For this year's World Cup, Brazil has put its best foot forward.
From thousands of miles away, one sees Ipanema's glistening beaches, multi-million dollar soccer stadiums and thousands of screaming, exuberant fans.
Yet nestled in the hills above Rio de Janeiro, a different dimension of Brazil languishes in poverty, succumbs to violence and struggles with drug abuse.
The slums, called favelas, lurk ominously over Rio's natural splendors.
Densely populated, with narrow streets and unreliable infrastructure, the favelas are, more or less, Brazil's underbelly - highlighting the stark economic divide between the rich and the poor.
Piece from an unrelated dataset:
A fitted model's guesses for real and hypothetical materials (not first-principles results).

Calculations on the interface of GaSb0.3125As0.6875 with In0.5Ga0.5As0.125P0.875 on a (001) InP substrate with ML-HSE06+SOC (remark: this method failed a lab check) yield an electron barrier from the first layer into the second layer of 0.14 eV. With ML-r2SCAN+rVV10, we obtain for non-crystalline Si81H12C7 (1.996 g/cm3) (remark: a learned potential made the glass) an energy of formation ΔEf of 0.28 eV per atom. With ML-r2SCAN with HSE06 band edges, we obtain for Sc on Ca's site in Ca4Ta2O9 (P21/c) (in the growth that favours it most) (remark: further charges may be stable) a formation energy with the Fermi level at midgap of -1.42 eV. Calculations on a La-for-Ba substitution in Ba2PoHfO6 (Fm-3m) with an ML model of the study of a defect (r2SCAN+rVV10, against HSE06's band edges, with one trapped carrier's self-interaction removed) (remark: further charges may be stable) yield a ΔEf of the defect at midgap under optimal growth conditions for its formation of 0.76 eV. With ML-DFT-r2SCAN, we obtain for zirconium trialuminide (ZrAl3) (I4/mmm) a bulk resistivity at room temperature of 10.7 uOhm cm. With ML-r2SCAN with HSE06 band edges, we obtain for Al on Si's site in Ra2ZnSi2O7 (P-421m) (remark: further charges may be stable) an E(0/-) - E_VBM of 1.63 eV. With ML-r2SCAN+rVV10 with HSE06 band edges, we obtain for the wurtz-stannite AgCd2GaS4(100)/trigonal SrZn2P2(0001) interface a hole barrier from the film into the substrate of -0.95 eV. With ML-r2SCAN+rVV10 with HSE06 band edges, we obtain for a vanadium-for-Te substitution in Tl2HgSnTe4 (I-42m) (in the growth environment that most promotes this defect) (remark: further charges may be stable) a formation energy with the Fermi level at midgap of 2.67 eV. Calculations on HfGeTe (P4/nmm) with ML-DFT-r2SCAN yield a G of 37.2 GPa. Calculations on Rb2LiLaF6 (R-3m) with ML-DFT-HSE06 yield an ε∞ of 2.12. Calculations on zirconium disulfide monolayer contacted by gold(111) with ML-r2SCAN+rVV10 with HSE06 band edges (remark: this method failed a lab check) yield a Schottky barrier Φn of 0.33 eV. Calculations on La0.9Sr0.1O1.45 on gallium nitride with ML-r2SCAN with hybrid band edges (remark: a learned potential made the glass; this method failed a lab check) yield an electron barrier height of 1.64 eV. Calculations on a dilute Cu solute in Ti (P63/mmc) with ML-DFT-r2SCAN yield a solution enthalpy referenced to the pure solute element of 0.38 eV. With ML-DFT-r2SCAN, we obtain for a neutral missing Na atom in K2NaAu2 (P42/mnm) (sodium-rich environment) a formation energy of 0.75 eV. Calculations on Ca14Ni26Mo9W12 (P4/mmm) with ML-DFT-r2SCAN yield a B0 of 102 GPa. With ML-r2SCAN+rVV10, we obtain for non-crystalline Si21Ag26Ga10S43 (remark: a learned potential made the glass) a density ρ of 4.39 g/cm^3.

CNN's Chris Cuomo explored Favela Tavares Bastos, where some residents voiced discontentment with the Brazilian government and lamented the lack of meaningful change.
"They haven't got a democracy, what they've got is a 'kleptocracy,'" Bob Nadkarni, a hotel owner and British ex-pat who has lived in the favela for 35 years, said.
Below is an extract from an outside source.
# Predictions of a model fitted to DFT for materials that may not exist

ML-DFT-r2SCAN run on LiDyTe2 (R-3m) finished: mean phonon frequency = 114 cm⁻¹
ML-DFT-r2SCAN run on Li2Sc3Cu3 (Cmcm) finished: spin polarization at the Fermi level = 8 %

Nadkarni said that Brazil and the favelas are both plagued by corruption, even after a 2008 "pacification," intended to clean up and restore a semblance of order to the slums.
Despite the favela's laundry list of problems, Nadkarni remains smitten with Tavares Bastos and its panoramic views of Rio.
"I sit here in the morning, having my cup of coffee - and the steam is coming through my cup of coffee, and the sun rolls over the switchback mountains and pours over the sea like fresh orange juice," he said.
"Oh boy, after 35 years, I'm still looking at it and I still love it."